We did our first proper walk together on Wednesday afternoon. It was a couple of laps of Lambton Park. She was fantastic, I lost count of the number of dogs in the vicinity, but Aimee just dismissed them all as unimportant.
The highlight came when we were coming to the end of our first lap and we came on a guide dog puppy preschool session in progress. Aimee’s response can be described best as one of a rockstar accepting the adoration of her fans.
I’ve been telling her ever since that all those guide dog puppies will be dreaming of growing up to be her.
One of the most important things to develop with a new guide dog, is trust. It’s one of the reasons I’ve always tried to have a gap between my dogs, it makes it easier to bond with the new dog and results, for me at least, less comparison between the old and new. It’s this bonding process that makes it so important for others to keep their distance and not interact with her while we are getting to know one another.
This week is the first time we’ve been in to Art Mania for regular classes. It was mosaics and pottery today and Aimee lay comfortably on her bed under my table in the pottery area. Out of the way, but able to observe what was going on. She wouldn’t have been able to fit last term, but the renovations out the back have created more space and a more practical layout. If you haven’t been out to see it, you really should.
I want to take this opportunity to thank everyone, students and staff for your understanding and support for myself and Aimee.

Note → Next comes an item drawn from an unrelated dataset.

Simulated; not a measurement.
{"formula": "WO3", "space_group": "P-42_1m", "property": "Raman spectrum", "method": {"name": "harmonic modes at Γ, from force constants, Born charges and Raman tensors by perturbation theory in r²SCAN, with Placzek's formula for a powder's areas at 532 nm and 300 K, off resonance", "program": "The DFT code, with our own scripts for the modes, their symmetries and their areas", "known_error": "In our tests on 40 insulators, half of 110 measured Raman lines were met within 1.4%, and nine in ten within 7%; none of those crystals had an imaginary mode at Γ."}, "notes": ["Strongest means of largest area. Widths aren't calculated, and a narrow line may stand taller.", "A mode whose frequency is imaginary or zero has no Raman strength.", "Only a few kinds of bond are examined in naming a mode's motion, so it may also stretch others.", "Polar modes are given at their transverse frequencies, with only the Raman area that is scattered within about 15 cm⁻¹ of those. Their longitudinal and oblique waves scatter at other frequencies, and are left out of the lines, the total and the shares.", "A negative frequency is an imaginary one.", "The values leave out spin–orbit coupling.", "The remaining notes are on the crystal's structure and ground state.", "The gap in r²SCAN is typically 20 to 30% too narrow, by our tests."], "caution": "Some of these results are doubtful; see the notes after them.", "values": {"lines_allowed_by_symmetry": 29, "strongest_line_cm-1": null, "strongest_line_percent_of_area": null, "strongest_line_efficiency_1e-9_per_cm_per_sr": null, "total_efficiency_1e-9_per_cm_per_sr": null, "lines": [{"frequency_cm-1": -55, "symmetry": "B1", "area_percent_of_strongest": null, "kinetic_energy_and_motion": "O 99%"}, {"frequency_cm-1": 65, "symmetry": "B1", "area_percent_of_strongest": null, "kinetic_energy_and_motion": "W 88%"}, {"frequency_cm-1": 73, "symmetry": "A1", "area_percent_of_strongest": null, "kinetic_energy_and_motion": "W 90%"}, {"frequency_cm-1": 81, "symmetry": "E", "area_percent_of_strongest": null, "kinetic_energy_and_motion": "W 83%, O 17%"}, {"frequency_cm-1": 130, "symmetry": "A1", "area_percent_of_strongest": null, "kinetic_energy_and_motion": "W 94%"}, {"frequency_cm-1": 232, "symmetry": "B2", "area_percent_of_strongest": null, "kinetic_energy_and_motion": "W 66%, O 34%"}, {"frequency_cm-1": 236, "symmetry": "E", "area_percent_of_strongest": null, "kinetic_energy_and_motion": "W 55%, O 45%"}, {"frequency_cm-1": 240, "symmetry": "E", "area_percent_of_strongest": null, "kinetic_energy_and_motion": "O 78%, W 22%"}, {"frequency_cm-1": 249, "symmetry": "B1", "area_percent_of_strongest": null, "kinetic_energy_and_motion": "O 93%"}, {"frequency_cm-1": 257, "symmetry": "A1", "area_percent_of_strongest": null, "kinetic_energy_and_motion": "O 93%"}, {"frequency_cm-1": 259, "symmetry": "E", "area_percent_of_strongest": null, "kinetic_energy_and_motion": "O 98%"}, {"frequency_cm-1": 290, "symmetry": "B2", "area_percent_of_strongest": null, "kinetic_energy_and_motion": "O 98%"}, {"frequency_cm-1": 300, "symmetry": "E", "area_percent_of_strongest": null, "kinetic_energy_and_motion": "O 86%"}, {"frequency_cm-1": 324, "symmetry": "E", "area_percent_of_strongest": null, "kinetic_energy_and_motion": "O 98%"}, {"frequency_cm-1": 326, "symmetry": "B1", "area_percent_of_strongest": null, "kinetic_energy_and_motion": "O 98%"}, {"frequency_cm-1": 329, "symmetry": "A1", "area_percent_of_strongest": null, "kinetic_energy_and_motion": "O 98%"}, {"frequency_cm-1": 329, "symmetry": "B2", "area_percent_of_strongest": null, "kinetic_energy_and_motion": "O 84%, W 16%"}, {"frequency_cm-1": 332, "symmetry": "E", "area_percent_of_strongest": null, "kinetic_energy_and_motion": "O 98%"}, {"frequency_cm-1": 367, "symmetry": "E", "area_percent_of_strongest": null, "kinetic_energy_and_motion": "O 66%, W 34%"}, {"frequency_cm-1": 417, "symmetry": "B2", "area_percent_of_strongest": null, "kinetic_energy_and_motion": "O 69%, W 31%"}, {"frequency_cm-1": 457, "symmetry": "A1", "area_percent_of_strongest": null, "kinetic_energy_and_motion": "O 100%"}, {"frequency_cm-1": 627, "symmetry": "B1", "area_percent_of_strongest": null, "kinetic_energy_and_motion": "O 98%; stretches W–O"}, {"frequency_cm-1": 658, "symmetry": "A1", "area_percent_of_strongest": null, "kinetic_energy_and_motion": "O 98%; stretches W–O"}, {"frequency_cm-1": 661, "symmetry": "E", "area_percent_of_strongest": null, "kinetic_energy_and_motion": "O 98%; stretches W–O"}, {"frequency_cm-1": 783, "symmetry": "B2", "area_percent_of_strongest": null, "kinetic_energy_and_motion": "O 96%; stretches W–O"}, {"frequency_cm-1": 784, "symmetry": "E", "area_percent_of_strongest": null, "kinetic_energy_and_motion": "O 96%; stretches W–O"}, {"frequency_cm-1": 791, "symmetry": "A1", "area_percent_of_strongest": null, "kinetic_energy_and_motion": "O 96%; stretches W–O"}, {"frequency_cm-1": 1015, "symmetry": "E", "area_percent_of_strongest": null, "kinetic_energy_and_motion": "O 99%; stretches W–O"}, {"frequency_cm-1": 1058, "symmetry": "B2", "area_percent_of_strongest": null, "kinetic_energy_and_motion": "O 99%; stretches W–O"}], "optical_modes_by_where_symmetry_allows_them": {"Raman": "7A1 + 5B1", "Raman and infrared": "6B2 + 11E", "neither Raman nor infrared": "5A2"}, "mean_electronic_permittivity": 5.16}, "measured": ["Measured on WO3 (P21/c): electronic permittivity 5 (300 K)."], "structure": {"cell": {"a": 7.563, "c": 3.901}, "sites": [["W", "4e", 0.2309, 0.7309, 0.0599], ["O", "4e", 0.2437, 0.7437, 0.5093], ["O", "8f", 0.0057, 0.2509, 0.005]], "relaxed_in": "r²SCAN", "starting_structure": "a calculated one from the Materials Project"}, "ground_state": {"method": "r²SCAN", "program": "dft", "energy_above_hull_meV_per_atom": 0, "magnetic_order": "none"}, "notes_on_the_results": {"notes": ["By the unsettled areas, the line of largest area above 50 cm⁻¹, at 791 cm⁻¹ and of symmetry A1, has an efficiency of 4966 × 10⁻⁹ per cm and steradian, and 24% of the area of all the transverse lines above 50 cm⁻¹. Together, they have 20492 × 10⁻⁹ per cm and steradian.", "The line at 658 cm⁻¹ is 78% as strong as the strongest, so the calculation's error could make them change places.", "No strongest line or area counts as a value, since the structure is unstable as calculated.", "In the vibration at 791 cm⁻¹, with the largest move of an atom taken as 0.1 Å, the first-order changes of length include −0.03 to +0.11 Å for W–O (1.76 to 2.01 Å long, and changing most at 1.76).", "With a least direct gap of only 1.64 eV in r²SCAN, the Raman strengths are rough, and in our test a gap of 1.2 eV gave ZnO the wrong strongest line. They grow fast as a gap narrows, so any error in the gap shows in them, and a laser of 2.33 eV that is near the real gap, or above it, gives other strengths, by resonance.", "An imaginary frequency means that in r²SCAN the crystal would distort along that vibration. Moving the atoms along the vibration at 55i cm⁻¹ would lower the space group to P2_12_12.", "Its harmonic spectrum, by frozen waves, has a mode of 59i cm⁻¹ at Z, so the crystal may distort at 0 K, and all of this is for the undistorted structure."]}, "run_times": {"this_property": ["r²SCAN DFPT Γ-point phonons, permittivity and Born charges with their ground state (16 atoms, 72 k-points, further k-points of its own for the field's response): 56 s on 16 vCPUs (AMD EPYC).", "r²SCAN DFPT Raman tensors and χ⁽²⁾ with their ground state (16 atoms, 54 k-points, 250-point k-mesh for the density and further k-points of its own for the field's response): 3.0 min on 16 vCPUs (AMD EPYC).", "Together these used 63 vCPU-minutes."]}}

I know many of you read my last post and took the message on board. There have also been others, particularly new people who have asked me what’s right and wrong in regards to a guide dog. You all have no idea just how much I appreciate all of you. One of the hardest things to deal with when you have a guide dog and are out in the public, is when people reach out and pat the dog without asking. Worse are the ones who say “oh I know I’m not supposed to ….” So thank you all so very much.
Not being able to talk to Aimee, doesn’t mean you can’t talk to me. So, please, feel free to say hi and ask any questions you might have about the journey Aimee and I are on, or anything else you have been curious about, but didn’t feel comfortable asking me.